BEGIN Document segment

Reputation: 12865
I have g++ 4.7.3 compiler. I'm trying to follow the optimisation flags description http://gcc.gnu.org/onlinedocs/gcc-4.7.3/gcc/Optimize-Options.html and have a next problem:
I have a program, which gives different times with -O2 and -O3 flag. -O2 is twice faster than -O3. Time is 8ms with O2 and 16ms with O3.
So I would like to understand what exactly makes difference. In the link above I see:
"O3 Optimize yet more. -O3 turns on all optimizations specified by -O2 and also turns on the -finline-functions, -funswitch-loops, -fpredictive-commoning, -fgcse-after-reload, -ftree-vectorize and -fipa-cp-clone options."
So I simply take -O2 and add all described flags:
-O2 -finline-functions -funswitch-loops -fpredictive-commoning -fgcse-after-reload -ftree-vectorize -fipa-cp-clone
And time is 30ms. But this set of options should be equivalent to -O3. Why time is different? Where do I do something wrong?
P.S. All results are perfectly reproducible with precision of 1ms.
I have checked the options using
g++ -c -Q -Ox --help=optimizers
and saw that O3 has one more additional option: -ftree-loop-distribute-patterns. But when I add it the the options set:
-O2 -finline-functions -funswitch-loops -fpredictive-commoning -fgcse-after-reload -ftree-vectorize -fipa-cp-clone -ftree-loop-distribute-patterns
the speed is still 30ms.
Upvotes: 6
Views: 904
Reputation: 7488
You can get g++
to show you what options is active with the -Q
option:
g++ -c -Q -O3 --help=optimizers
The output is something like:
-O<number>
-Ofast
-Os
-falign-functions [enabled]
-falign-jumps [enabled]
-falign-labels [enabled]
-falign-loops [enabled]
-fasynchronous-unwind-tables [enabled]
-fbranch-count-reg [enabled]
-fbranch-probabilities [disabled]
-fbranch-target-load-optimize [disabled]
-fbranch-target-load-optimize2 [disabled]
-fbtr-bb-exclusive [disabled]
-fcaller-saves [enabled]
-fcombine-stack-adjustments [enabled]
-fcommon [enabled]
-fcompare-elim [enabled]
-fconserve-stack [disabled]
-fcprop-registers [enabled]
-fcrossjumping [enabled]
-fcse-follow-jumps [enabled]
-fcx-fortran-rules [disabled]
-fcx-limited-range [disabled]
-fdata-sections [disabled]
-fdce [enabled]
ETC..
Upvotes: 7

END Document segment

What you have to do ::
Answer these from the forum thread on g++ optimization flags, one line per answer with matching numbers.
1. Which g++ compiler version does the poster have?
2. What additional option did the poster find in O3 after checking with --help=optimizers?
3. In the sample output, is -fconserve-stack enabled or disabled?

BEGIN Data segment

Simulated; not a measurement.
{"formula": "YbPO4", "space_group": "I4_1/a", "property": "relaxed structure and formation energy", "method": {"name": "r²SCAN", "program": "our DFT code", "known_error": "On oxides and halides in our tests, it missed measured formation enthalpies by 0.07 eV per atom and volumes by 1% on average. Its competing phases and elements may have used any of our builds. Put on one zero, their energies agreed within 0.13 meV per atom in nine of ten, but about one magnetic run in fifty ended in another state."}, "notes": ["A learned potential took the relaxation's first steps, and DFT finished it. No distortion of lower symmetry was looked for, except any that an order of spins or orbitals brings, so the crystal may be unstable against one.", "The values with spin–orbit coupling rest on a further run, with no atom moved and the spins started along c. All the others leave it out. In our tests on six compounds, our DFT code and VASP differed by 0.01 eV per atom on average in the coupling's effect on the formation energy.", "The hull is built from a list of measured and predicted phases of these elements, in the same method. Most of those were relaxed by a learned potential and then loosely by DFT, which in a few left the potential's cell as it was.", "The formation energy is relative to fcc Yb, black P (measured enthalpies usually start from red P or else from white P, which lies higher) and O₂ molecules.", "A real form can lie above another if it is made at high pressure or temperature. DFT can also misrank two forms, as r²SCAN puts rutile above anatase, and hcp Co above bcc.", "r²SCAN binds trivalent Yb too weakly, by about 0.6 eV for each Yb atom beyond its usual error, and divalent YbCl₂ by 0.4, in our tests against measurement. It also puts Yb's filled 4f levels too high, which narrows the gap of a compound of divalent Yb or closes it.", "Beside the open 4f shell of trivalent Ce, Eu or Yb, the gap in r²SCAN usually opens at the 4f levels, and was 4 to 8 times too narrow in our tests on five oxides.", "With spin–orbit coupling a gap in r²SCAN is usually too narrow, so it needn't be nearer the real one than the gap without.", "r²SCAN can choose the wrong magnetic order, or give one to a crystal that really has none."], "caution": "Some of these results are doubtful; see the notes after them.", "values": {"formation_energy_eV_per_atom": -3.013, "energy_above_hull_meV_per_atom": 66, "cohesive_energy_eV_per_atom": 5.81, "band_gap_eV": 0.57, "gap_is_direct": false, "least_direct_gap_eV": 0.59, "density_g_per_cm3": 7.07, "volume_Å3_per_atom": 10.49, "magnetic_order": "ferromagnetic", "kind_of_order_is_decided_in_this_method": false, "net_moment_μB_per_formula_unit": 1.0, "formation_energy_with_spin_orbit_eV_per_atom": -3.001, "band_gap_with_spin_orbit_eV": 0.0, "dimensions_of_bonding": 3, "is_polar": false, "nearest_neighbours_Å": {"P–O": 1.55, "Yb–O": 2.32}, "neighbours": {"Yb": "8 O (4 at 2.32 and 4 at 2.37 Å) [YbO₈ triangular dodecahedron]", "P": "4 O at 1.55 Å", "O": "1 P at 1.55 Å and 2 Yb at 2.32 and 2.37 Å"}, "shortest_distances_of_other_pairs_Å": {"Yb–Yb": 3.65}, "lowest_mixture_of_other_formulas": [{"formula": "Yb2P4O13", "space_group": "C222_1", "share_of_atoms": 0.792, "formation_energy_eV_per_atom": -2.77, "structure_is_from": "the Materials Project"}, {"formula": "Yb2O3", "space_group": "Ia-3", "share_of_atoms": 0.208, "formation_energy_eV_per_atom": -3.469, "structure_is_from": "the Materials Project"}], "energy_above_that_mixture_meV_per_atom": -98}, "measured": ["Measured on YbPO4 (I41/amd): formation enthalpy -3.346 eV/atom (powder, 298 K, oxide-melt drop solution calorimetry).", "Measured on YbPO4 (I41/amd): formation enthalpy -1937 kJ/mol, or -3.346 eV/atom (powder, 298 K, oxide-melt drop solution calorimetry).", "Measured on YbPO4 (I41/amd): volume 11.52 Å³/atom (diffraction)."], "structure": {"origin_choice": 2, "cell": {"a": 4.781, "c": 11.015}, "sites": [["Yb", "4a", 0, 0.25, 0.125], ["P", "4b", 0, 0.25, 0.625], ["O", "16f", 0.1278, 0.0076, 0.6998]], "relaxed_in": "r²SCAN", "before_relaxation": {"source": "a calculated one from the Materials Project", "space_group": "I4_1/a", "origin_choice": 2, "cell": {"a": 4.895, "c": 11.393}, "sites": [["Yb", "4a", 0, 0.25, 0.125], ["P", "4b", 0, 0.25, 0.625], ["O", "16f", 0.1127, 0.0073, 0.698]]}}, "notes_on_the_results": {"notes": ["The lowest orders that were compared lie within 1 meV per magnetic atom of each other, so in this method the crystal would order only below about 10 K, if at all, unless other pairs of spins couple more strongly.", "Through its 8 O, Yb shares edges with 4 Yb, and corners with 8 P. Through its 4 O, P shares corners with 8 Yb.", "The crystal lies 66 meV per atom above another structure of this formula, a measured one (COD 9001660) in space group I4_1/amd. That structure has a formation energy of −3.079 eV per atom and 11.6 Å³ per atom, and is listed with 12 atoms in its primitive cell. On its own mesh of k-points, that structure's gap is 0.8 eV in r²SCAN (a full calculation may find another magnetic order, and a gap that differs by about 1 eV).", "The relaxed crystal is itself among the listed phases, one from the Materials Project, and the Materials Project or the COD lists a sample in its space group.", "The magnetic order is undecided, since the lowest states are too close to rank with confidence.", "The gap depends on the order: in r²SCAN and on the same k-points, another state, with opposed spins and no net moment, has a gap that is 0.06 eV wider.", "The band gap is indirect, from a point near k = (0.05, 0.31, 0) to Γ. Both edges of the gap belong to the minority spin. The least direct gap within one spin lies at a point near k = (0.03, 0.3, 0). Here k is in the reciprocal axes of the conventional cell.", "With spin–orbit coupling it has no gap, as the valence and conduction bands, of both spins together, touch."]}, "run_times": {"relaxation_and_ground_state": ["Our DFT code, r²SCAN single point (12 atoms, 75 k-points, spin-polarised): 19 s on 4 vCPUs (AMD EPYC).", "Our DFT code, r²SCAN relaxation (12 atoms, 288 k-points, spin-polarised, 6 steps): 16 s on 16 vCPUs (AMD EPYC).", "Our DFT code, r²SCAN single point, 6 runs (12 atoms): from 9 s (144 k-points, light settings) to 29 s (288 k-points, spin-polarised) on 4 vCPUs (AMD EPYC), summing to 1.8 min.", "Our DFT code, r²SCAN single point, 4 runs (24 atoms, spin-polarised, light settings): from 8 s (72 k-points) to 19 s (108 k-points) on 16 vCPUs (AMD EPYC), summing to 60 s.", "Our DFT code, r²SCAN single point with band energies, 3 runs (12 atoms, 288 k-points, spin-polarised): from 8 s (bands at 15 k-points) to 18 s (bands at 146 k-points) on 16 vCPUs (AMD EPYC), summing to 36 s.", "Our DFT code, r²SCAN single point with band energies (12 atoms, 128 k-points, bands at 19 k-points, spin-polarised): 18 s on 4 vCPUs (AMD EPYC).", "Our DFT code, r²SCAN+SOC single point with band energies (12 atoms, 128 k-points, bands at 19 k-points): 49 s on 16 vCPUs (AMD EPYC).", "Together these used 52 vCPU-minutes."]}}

END Data segment

Your solution ::
1. 4.7.3
2. -ftree-loop-distribute-patterns
3. Disabled